Task directions -
Emit an exact copy of the lines running from the start of the records to the line containing "O 5.354 -1.675 8.659", both included.

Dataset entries
Relaxed structures from a DFT study of In on Si's site in HfSiO4 (I41/amd)

They can include metastable forms and reference structures, such as a clean host or a free molecule. Learned potentials proposed many of the starting structures, and made any amorphous part.

A periodic cell (Hf16InO64Si15, charge -2, net moment 1 μB), relaxed in HSE06:
96
Lattice="6.5812 -6.5812 5.9708 6.5812 6.5812 5.9708 -6.5812 -6.5812 5.9708" pbc="T T T"
O 0.59 0.273 0.669
O -1.215 -1.728 2.63
O 1.226 -1.63 2.659
Si -0.006 -1.62 3.706
Hf 3.207 1.645 3.766
O 3.309 -0.438 4.135
O 3.309 -2.861 4.166
O 0.02 -2.838 4.793
O -0.06 -0.424 4.808
Hf 0.028 -4.919 5.22
Si 3.299 -1.636 5.221
O -4.397 -4.763 5.536
O 4.527 -4.995 5.636
O -2.028 -4.929 5.662
O 2.107 -4.944 5.653
O 2.09 1.639 5.744
O 4.516 1.641 5.656
O 2.078 -1.615 6.282
O 4.501 -1.629 6.302
Hf 6.607 4.939 6.609
Si -3.284 -4.919 6.703
Si 3.328 -4.936 6.731
Hf 6.578 -1.759 6.684
Hf -0.006 -1.638 6.683
Si 3.327 1.641 6.753
O 6.569 -3.723 6.928
O 0.021 -6.133 7.122
O 0.025 -3.722 7.11
O 6.582 0.406 7.148
O 6.61 2.836 7.119
O -3.317 -6.161 7.744
O 3.3 -6.131 7.831
O -3.313 -3.731 7.802
O 3.299 -3.701 7.769
O 3.347 0.428 7.827
O 3.332 2.868 7.808
Hf -3.299 -8.226 8.2
Hf 3.31 -8.21 8.207
In 6.284 -5.365 8.196
Si -0.008 -4.922 8.208
Hf 3.29 -1.652 8.211
Si 6.603 1.631 8.201
O -1.239 -1.762 8.546
O -1.214 -8.184 8.59
O 1.225 -8.177 8.603
O 1.201 -1.679 8.574
O 7.787 -1.686 8.616
O 5.354 -1.675 8.659
O -1.23 -4.938 9.264
O 1.196 -4.918 9.289
O 5.395 1.664 9.291
O 7.805 1.656 9.299
O 7.829 -4.918 9.497
Si -0.035 -1.706 9.62
Si 0.001 -8.19 9.662
O 5.212 -4.501 9.673
Si 6.59 -1.648 9.704
Hf 9.89 1.636 9.729
Hf 3.33 1.672 9.7
Hf 3.285 -4.907 9.804
O 3.315 -9.404 10.086
O 3.306 -6.997 10.127
O 9.885 -2.859 10.137
O 3.196 -2.82 10.099
O 9.87 -0.446 10.113
O 3.271 -0.406 10.152
O -0.147 -0.456 10.582
O 0.011 -9.425 10.676
O 0.003 -2.882 10.744
O 6.594 -0.398 10.749
O -0.004 -7.003 10.759
O 6.686 -2.777 10.862
Hf 0.08 -11.525 11.139
Si 3.289 -8.218 11.186
Hf -0.019 -4.96 11.195
Hf 6.574 -4.871 11.227
Si 3.293 -1.645 11.194
Si 9.885 -1.641 11.197
O 2.055 -4.936 11.645
O 4.484 -5.006 11.787
O 4.526 -1.652 12.243
O 2.077 -8.222 12.254
O 4.491 -8.237 12.262
O 2.117 -1.787 12.28
O 8.689 -1.612 12.288
O 11.099 -1.627 12.265
Hf 6.603 -1.616 12.681
Si 3.237 -4.956 12.762
O 6.583 -6.166 13.125
O 6.596 -3.699 13.129
O 3.204 -6.175 13.821
O 3.254 -3.734 13.822
Hf 3.267 -8.252 14.176
Si 6.584 -4.938 14.172
O 5.356 -4.916 15.219
O 7.823 -4.941 15.218

A periodic cell (Hf16InO64Si15, charge -3), relaxed in HSE06:
96
Lattice="6.5812 -6.5812 5.9708 6.5812 6.5812 5.9708 -6.5812 -6.5812 5.9708" pbc="T T T"
O -1.231 -1.588 2.641
O 1.206 -1.61 2.621
Si 0 -1.622 3.698
Hf 3.194 1.636 3.721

Task output -
Relaxed structures from a DFT study of In on Si's site in HfSiO4 (I41/amd)

They can include metastable forms and reference structures, such as a clean host or a free molecule. Learned potentials proposed many of the starting structures, and made any amorphous part.

A periodic cell (Hf16InO64Si15, charge -2, net moment 1 μB), relaxed in HSE06:
96
Lattice="6.5812 -6.5812 5.9708 6.5812 6.5812 5.9708 -6.5812 -6.5812 5.9708" pbc="T T T"
O 0.59 0.273 0.669
O -1.215 -1.728 2.63
O 1.226 -1.63 2.659
Si -0.006 -1.62 3.706
Hf 3.207 1.645 3.766
O 3.309 -0.438 4.135
O 3.309 -2.861 4.166
O 0.02 -2.838 4.793
O -0.06 -0.424 4.808
Hf 0.028 -4.919 5.22
Si 3.299 -1.636 5.221
O -4.397 -4.763 5.536
O 4.527 -4.995 5.636
O -2.028 -4.929 5.662
O 2.107 -4.944 5.653
O 2.09 1.639 5.744
O 4.516 1.641 5.656
O 2.078 -1.615 6.282
O 4.501 -1.629 6.302
Hf 6.607 4.939 6.609
Si -3.284 -4.919 6.703
Si 3.328 -4.936 6.731
Hf 6.578 -1.759 6.684
Hf -0.006 -1.638 6.683
Si 3.327 1.641 6.753
O 6.569 -3.723 6.928
O 0.021 -6.133 7.122
O 0.025 -3.722 7.11
O 6.582 0.406 7.148
O 6.61 2.836 7.119
O -3.317 -6.161 7.744
O 3.3 -6.131 7.831
O -3.313 -3.731 7.802
O 3.299 -3.701 7.769
O 3.347 0.428 7.827
O 3.332 2.868 7.808
Hf -3.299 -8.226 8.2
Hf 3.31 -8.21 8.207
In 6.284 -5.365 8.196
Si -0.008 -4.922 8.208
Hf 3.29 -1.652 8.211
Si 6.603 1.631 8.201
O -1.239 -1.762 8.546
O -1.214 -8.184 8.59
O 1.225 -8.177 8.603
O 1.201 -1.679 8.574
O 7.787 -1.686 8.616
O 5.354 -1.675 8.659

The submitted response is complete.